วันอังคารที่ 2 ตุลาคม พ.ศ. 2555
Message From Kru Ekachai - October
Pros and Cons of Shifting Thai Academic Calendars
Changing the country’s semester periods for higher education to conform with universities in other ASEAN countries inevitably leads to vigorous debate. It’s now a hot topic for discussion among school practitioners, students and parents. Rectors of universities have attended several meetings to argue the pros and cons of modifying the academic calendars before the ASEAN Community materializes in 2015. There are valid reasons to support either side of this argument.
"Some ASEAN countries, namely Cambodia, Indonesia, Laos, Malaysia and Singapore already follow the international bi-semester system, with the first semester running from September to December and the second from January to May. Thailand is one of a few countries where academic calendars do not match the US system, which is becoming common in other parts of the world.", according to Suluck Lamubol. Traditionally, the first semester at Thai public universities runs from June to September, and the second semester from November to May.
After a recent meeting of universities rectors at Burapha University in Chon Buri province, they mutually agreed that the first semester of Thai academic year 2013-14 will be shifted from June to between August 15 or September 15 in preparation for the formation of the ASEAN Community in 2015. Moreover, Mathayom 6 ( Grade 12) students would have more time to prepare themselves for entering universities. Currently, they are required to take university admission tests before they finish education.
However, the representatives from Rajabhat Universities, formerly known as the teacher training school, insisted they would not change their semester periods next year. They fear it will have a negative impact on students and their parents.
According to the President of the Council of Rajabhat Universities of Thailand, the semester of Rajabhat universities should be in line with the Obec’s semester schedule because most Rajabhat students come from school overseen by the government agency. More importantly, all students at Rajabhat universities’ faculties of education are required to undergo teacher training in schools, so the timeframe of the teacher training and the universities’ semesters needed to correspond.
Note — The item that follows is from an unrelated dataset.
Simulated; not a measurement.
{"series": "IrCp(CO)2* → Ir(CO)2* + (Cp)* (Cp is cyclopentadienyl, C5H5), on the clean faces of conductors", "what_changes": "the face", "about": "These values are gathered from the members' own records, and the series may have further members that aren't given here. A pair of members is compared in the methods that have both. The methods disagree on it if two put it in opposite orders, each by more than any stated margin, and it's otherwise too close to tell if one is within that margin. Signs are counted likewise. A percentage is null where the mean size is within the margin. Agreement between methods doesn't show that they're right.", "quantities": [{"quantity": "the reaction's energy, in eV", "methods_and_checks": ["Plane-wave PAW DFT. rev-vdW-DF2 made the structures and vibrations, from starts that learned potentials proposed, and r²SCAN+rVV10, optB88-vdW and RPBE are single points on those structures. optB88-vdW is close kin to rev-vdW-DF2, so their agreement shows little, and RPBE has no dispersion, so it binds large fragments too weakly. A star marks what is adsorbed. Each fragment is alone in its cell on a clean face, where a film that grows is crowded and rough. Energies are electronic, with no zero-point energy unless they say so. Against 9 binding energies of H, O and small molecules on Ru, Rh and Ir, derived from measurements, the mean absolute error was 0.33 eV (29% of the mean size) in rev-vdW-DF2, 0.49 (43%) in r²SCAN+rVV10, 0.33 (29%) in optB88-vdW and 0.29 (25%) in RPBE. In rev-vdW-DF2, all of them were too strong. RPBE's error is mostly that of NH₃ and two alkanes, which it binds too weakly or not at all. In rev-vdW-DF2, 7 differences between them of over 0.2 eV (0.61 on average) were 25% off, and 100% had the right sign. So rev-vdW-DF2 missed our pass mark (0.2 eV and 25%, with differences under 50% off and 85% right in sign). Trends between faces are barely tested. No measured case had a halogen, a precursor or a large ligand, or was on Mo or a compound. In all 26 whole reactions that were checked against tabulated enthalpies (of metal halides, carbonyls and RuO₄), all four methods put the way from the gaseous precursor to the film too far uphill, by a mean 1.6 to 1.9 eV a molecule (47% to 57% of the mean size). Their spread doesn't show this error, and how it's shared among the steps is unknown."], "members": [{"member": "Ir(111)", "rev-vdW-DF2": -0.21, "r²SCAN+rVV10": -0.23, "optB88-vdW": -0.23, "RPBE": -0.46}, {"member": "Ir(211)", "note": "IrCp(CO)2* has a pose 0.35 eV lower in rev-vdW-DF2 that counts as broken, though its Ir–C distance is only 2.79 Å, so its energy depends on where a bond is taken to end.", "rev-vdW-DF2": -0.81, "r²SCAN+rVV10": -0.86, "optB88-vdW": -0.79, "RPBE": -1.05}, {"member": "IrAl(110)", "rev-vdW-DF2": -0.11, "r²SCAN+rVV10": -0.05, "optB88-vdW": -0.17, "RPBE": -0.08}, {"member": "IrSi(011)", "rev-vdW-DF2": -1.02, "r²SCAN+rVV10": -1.03, "optB88-vdW": -1.09, "RPBE": -1.27}], "agreement": {"margin": 0.05, "all methods but RPBE": {"on_each_member's_sign": {"agree": 3, "disagree": 0, "too_close_to_tell": 1}, "on_each_pair's_order": {"agree": 6, "disagree": 0}}, "all methods": {"on_each_member's_sign": {"agree": 3, "disagree": 0, "too_close_to_tell": 1}, "on_each_pair's_order": {"agree": 6, "disagree": 0}}, "r²SCAN+rVV10 against rev-vdW-DF2": {"on_each_member's_sign": {"agree": 3, "disagree": 0, "too_close_to_tell": 1}, "on_each_pair's_order": {"agree": 6, "disagree": 0}, "mean_difference": -0.005, "mean_absolute_difference_as_percent_of_the_mean_size": 6.5, "mean_absolute_difference_in_changes_between_members_as_percent_of_their_mean_size": 10.2}, "optB88-vdW against rev-vdW-DF2": {"on_each_member's_sign": {"agree": 4, "disagree": 0}, "on_each_pair's_order": {"agree": 6, "disagree": 0}, "mean_difference": -0.0325, "mean_absolute_difference_as_percent_of_the_mean_size": 7.9, "mean_absolute_difference_in_changes_between_members_as_percent_of_their_mean_size": 9.3}, "RPBE against rev-vdW-DF2": {"on_each_member's_sign": {"agree": 4, "disagree": 0}, "on_each_pair's_order": {"agree": 6, "disagree": 0}, "mean_difference": -0.177, "mean_absolute_difference_as_percent_of_the_mean_size": 35.8, "mean_absolute_difference_in_changes_between_members_as_percent_of_their_mean_size": 25.5}}}, {"quantity": "the barrier, as the rise from the reactants to the highest of them, the top and the products, in eV", "methods_and_checks": ["Plane-wave PAW DFT. rev-vdW-DF2 made the structures and vibrations, from starts that learned potentials proposed, and r²SCAN+rVV10, optB88-vdW and RPBE are single points on those structures. optB88-vdW is close kin to rev-vdW-DF2, so their agreement shows little, and RPBE has no dispersion, so it binds large fragments too weakly. A star marks what is adsorbed. Each fragment is alone in its cell on a clean face, where a film that grows is crowded and rough. Energies are electronic, with no zero-point energy unless they say so. Against 15 barriers of small molecules on Ru, Rh, Ir and NiAl, derived from measurements (three are those of functionals that match molecular beams, one of them RPBE), the mean absolute error was 0.41 eV (46% of the mean size) in rev-vdW-DF2, 0.50 (55%) in r²SCAN+rVV10, 0.35 (39%) in optB88-vdW and 0.16 (18%) in RPBE. On average rev-vdW-DF2 put the 7 from the gas 0.56 eV (77%) too low, the 5 splittings on the surface 0.29 eV (31%) too low and the 3 recombinations 0.28 eV (22%) too high. In rev-vdW-DF2, 29 differences between them of over 0.2 eV (0.87 on average) were 58% off, and 86% had the right sign. So rev-vdW-DF2 missed our pass mark (0.2 eV and 25%, with differences under 50% off and 85% right in sign). RPBE met it. Trends between faces are barely tested. No measured case had a halogen, a precursor or a large ligand, or was on Mo or a silicide. In all 26 whole reactions that were checked against tabulated enthalpies (of metal halides, carbonyls and RuO₄), all four methods put the way from the gaseous precursor to the film too far uphill, by a mean 1.6 to 1.9 eV a molecule (47% to 57% of the mean size). Their spread doesn't show this error, and how it's shared among the steps is unknown."], "members": [{"member": "Ir(111)", "rev-vdW-DF2": 0.41, "r²SCAN+rVV10": 0.41, "optB88-vdW": 0.43, "RPBE": 0.43}, {"member": "Ir(211)", "note": "The Ir–C distance is already 2.80 Å in the minimum before this saddle, which is past what counts as a bond. IrCp(CO)2* has a pose 0.35 eV lower in rev-vdW-DF2 that counts as broken, though its Ir–C distance is only 2.79 Å, so its energy depends on where a bond is taken to end. The minimum just after the top is shallow, and lies 0.71 eV above the products apart. The way on from there wasn't followed, so the barrier may be too low. On PET-MAD the molecule broke as it landed in 21 of 112 tries, so it probably also has a faster way to split than this one.", "rev-vdW-DF2": 0.0, "r²SCAN+rVV10": 0.0, "optB88-vdW": 0.0, "RPBE": 0.0}, {"member": "IrAl(110)", "rev-vdW-DF2": 0.52, "r²SCAN+rVV10": 0.61, "optB88-vdW": 0.45, "RPBE": 0.89}, {"member": "IrSi(011)", "rev-vdW-DF2": 0.08, "r²SCAN+rVV10": 0.14, "optB88-vdW": 0.09, "RPBE": 0.09}], "agreement": {"margin": 0.05, "all methods but RPBE": {"on_each_member's_sign": {"agree": 3, "disagree": 0, "too_close_to_tell": 1}, "on_each_pair's_order": {"agree": 5, "disagree": 0, "too_close_to_tell": 1}}, "all methods": {"on_each_member's_sign": {"agree": 3, "disagree": 0, "too_close_to_tell": 1}, "on_each_pair's_order": {"agree": 5, "disagree": 0, "too_close_to_tell": 1}}, "r²SCAN+rVV10 against rev-vdW-DF2": {"on_each_member's_sign": {"agree": 3, "disagree": 0, "too_close_to_tell": 1}, "on_each_pair's_order": {"agree": 6, "disagree": 0}, "mean_difference": 0.0375, "mean_absolute_difference_as_percent_of_the_mean_size": 14.9, "mean_absolute_difference_in_changes_between_members_as_percent_of_their_mean_size": 17.5}, "optB88-vdW against rev-vdW-DF2": {"on_each_member's_sign": {"agree": 3, "disagree": 0, "too_close_to_tell": 1}, "on_each_pair's_order": {"agree": 5, "disagree": 0, "too_close_to_tell": 1}, "mean_difference": -0.01, "mean_absolute_difference_as_percent_of_the_mean_size": 9.9, "mean_absolute_difference_in_changes_between_members_as_percent_of_their_mean_size": 14.8}, "RPBE against rev-vdW-DF2": {"on_each_member's_sign": {"agree": 3, "disagree": 0, "too_close_to_tell": 1}, "on_each_pair's_order": {"agree": 6, "disagree": 0}, "mean_difference": 0.1, "mean_absolute_difference_as_percent_of_the_mean_size": 39.6, "mean_absolute_difference_in_changes_between_members_as_percent_of_their_mean_size": 59.3}}}]}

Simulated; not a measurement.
{"title": "F₂ breaking the Si–Si back bond of (*Si)₂SiF₂, on Si(100)-(2×1), with one F on each dimer atom (after 1 F₂)", "sort": "cleavage of a back bond", "process": "chemical etching, by neutral molecules or atoms in a vacuum, with no ions, light or solvent", "equation": "(*Si)₂SiF₂ + F₂(g) → (*Si)SiF₃ + *SiF", "notation": "A star marks an atom that is bound to the rest of the solid, a dot a dangling bond, and (g) one molecule or atom in the gas.", "surface": "Si(100)-(2×1), with one F on each dimer atom. The surface had already been through (*Si)₂(*SiF)SiF + F₂(g) → (*Si)₂SiF₂ + *SiF₂. Each earlier step gave the lowest such product that a search found, whatever its barrier.", "molecules": ["F₂, fluorine"], "series": [{"series": "A molecule breaks one of a surface atom's bonds (the proton's relay: none; the surface: Si(100)-(2×1), with one F on each dimer atom; the site: 1; the bond: to *Si (a back bond); the atom's end groups: F₂; the atom's bonds to the solid: 2; the earlier steps: 1 × F₂)", "what_changes": "the etchant", "here": "F₂"}, {"series": "A molecule breaks one of a surface atom's bonds (the etchant: F₂; the proton's relay: none; the surface: Si(100)-(2×1), with one F on each dimer atom; the site: 1; the bond: to *Si (a back bond); the atom's end groups: F₂; the atom's bonds to the solid: 2; the earlier steps: 1 × F₂)", "what_changes": "the reacting element", "here": "Si"}, {"series": "A molecule breaks one of a surface atom's bonds (the etchant: F₂; the proton's relay: none; the surface: Si(100)-(2×1), with one F on each dimer atom; the site: 1; the atom's end groups: F₂; the atom's bonds to the solid: 2; the earlier steps: 1 × F₂; the kind of bond: one to the solid)", "what_changes": "the atom's replaced neighbours, and where an atom has unlike bonds the one that breaks", "here": "none, bond to *Si (a back bond)"}, {"series": "A molecule breaks one of a surface atom's bonds (the etchant: F₂; the proton's relay: none; the atom's end groups: F₂; the atom's bonds to the solid: 2; the earlier steps: 1 × F₂; the kind of bond: one to the solid)", "what_changes": "the surface and its site, and where an atom has unlike bonds the one that breaks", "here": "Si(100)-(2×1), with one F on each dimer atom; site 1; (*Si)₂SiF₂; bond to *Si (a back bond)"}, {"series": "A molecule breaks one of a surface atom's bonds (the etchant: F₂; the proton's relay: none; the surface: Si(100)-(2×1), with one F on each dimer atom; the site: 1; the atom's end groups at first: F; the kind of bond: one to the solid; the earlier steps' gas: F₂)", "what_changes": "the number of earlier steps on that atom, and where an atom has unlike bonds the one that breaks", "here": "1, (*Si)₂SiF₂, bond to *Si (a back bond)"}, {"series": "A molecule breaks one of a surface atom's bonds (the etchant: X₂; the proton's relay: none; the surface: Si(100)-(2×1), with one X on each dimer atom; the site: 1; the bond: to *Si (a back bond); the atom's end groups: X₂; the atom's bonds to the solid: 2; the earlier steps: 1 × X₂)", "what_changes": "the halogen X", "here": "F"}], "method": {"slab": "The slab was cut from the bulk crystal, with 7 atomic layers and an H-capped back. The lowest 2 layers and their H are held. For this record DFT relaxed all but the 32 held atoms of the slab's 82 (Si₅₆H₁₆F₁₀), in a periodic cell of 10.87 by 10.87 Å at 90° (1.18 nm²) that is 22.5 Å high.", "dft": "Plane-wave PAW DFT, with a cutoff of 570 eV (around which the plane waves fade out), a 2×2 mesh of k-points shifted from Γ by 0.5 and 0.5 of a step, Gaussian smearing of 0.01 eV and a dipole correction. Each gas is one molecule in a box, at the same cutoff. Structures were converged on r²SCAN+rVV10's own forces, to 0.03 eV/Å unless a doubt says otherwise, by our optimiser, in which a learned potential only chooses the next point. Each energy is then a single point with a search for lower electronic states, magnetic ones included. The values in HSE06-D3(BJ), rev-vdW-DF2, RPBE and ωB97M-V are such single points on r²SCAN+rVV10's structures, and not those methods' own minima or saddles. RPBE has no dispersion term, so can put a state that dispersion binds, as it does a large adsorbed molecule, far too high. The values on a finer k-mesh are single points on the same structures.", "search": "Paths were searched with the potential PET-MAD (PET-MAD-S 1.6, learned from r²SCAN without spin), with D3(BJ) added. From 2 choices of reacting atoms it relaxed 80 poses with the bonds half made, tried to climb from 16 of them to saddles, and drove the bonds from 26 other starts, and found 0 paths. A path, or another reaction altogether, may exist. Beside those counts, a second search from 40 new starts, with another learned potential, offered DFT no further path. Paths that begin after some other reaction were refused. That was so for 11 of the first search's tries, so another reaction may come first. Products with no other broken bond were also sought from every side of the bond. In a further try DFT led the etchant to the bond along 1 open line, which PET-MAD had helped to choose. On a line, one of the etchant's atoms was held near points 0.2 Å apart while the rest relaxed roughly, and was then let go. Saddles were sought freely from the humps of any line that ended as asked. Of 1 start, 1 gave the step's new bonds with no other change, and none took the etchant to another atom or bond. On 1 line of the former, the saddle that was found led elsewhere. That gave no whole path that could be used.", "zero_point_terms": "They are harmonic, from the vibrations of 10 atoms at and around the reacting bonds, with all the others held.", "warnings": "The optimiser's points go through the program's interface for dynamics, which can warn of a trajectory's energy whenever the search jumps to an unrelated structure. A real change of electronic state at a given structure shows against its single point, and is then listed as a doubt."}, "known_errors": ["Where 19 saddles from the same search were set against experiments, mostly for small molecules on silicon and metals, r²SCAN+rVV10's energy from the gas was off by 0.38 eV on average (76% of their mean size), and too low in 18. Against seven measured activation energies of eliminations from silanes, halodisilanes and germanes in the gas, r²SCAN+rVV10 with zero-point terms was off by 0.18 eV on average (8%), and missed our mark on the changes between like reactions (0.28 eV off, or about 100% of their mean size). On those molecules ωB97M-V (7%) and CCSD(T) (5%) met our marks. The highest step of one atom's removal didn't predict the measured activation energies of eight whole etches of Si and SiO₂, and missed our mark. Four of those, all by halogens or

In conclusion, both sides have presented valid reasons to support this argument. The change may draw more ASEAN students to enroll in our country’s universities. This will also help us keep pace with our neighbouring countries as well as the rest of the world. Nevertheless, other factors like geography, seasons, ways of life and culture should not be neglected because the issue is very sensitive and has a lot of impact on Thai society.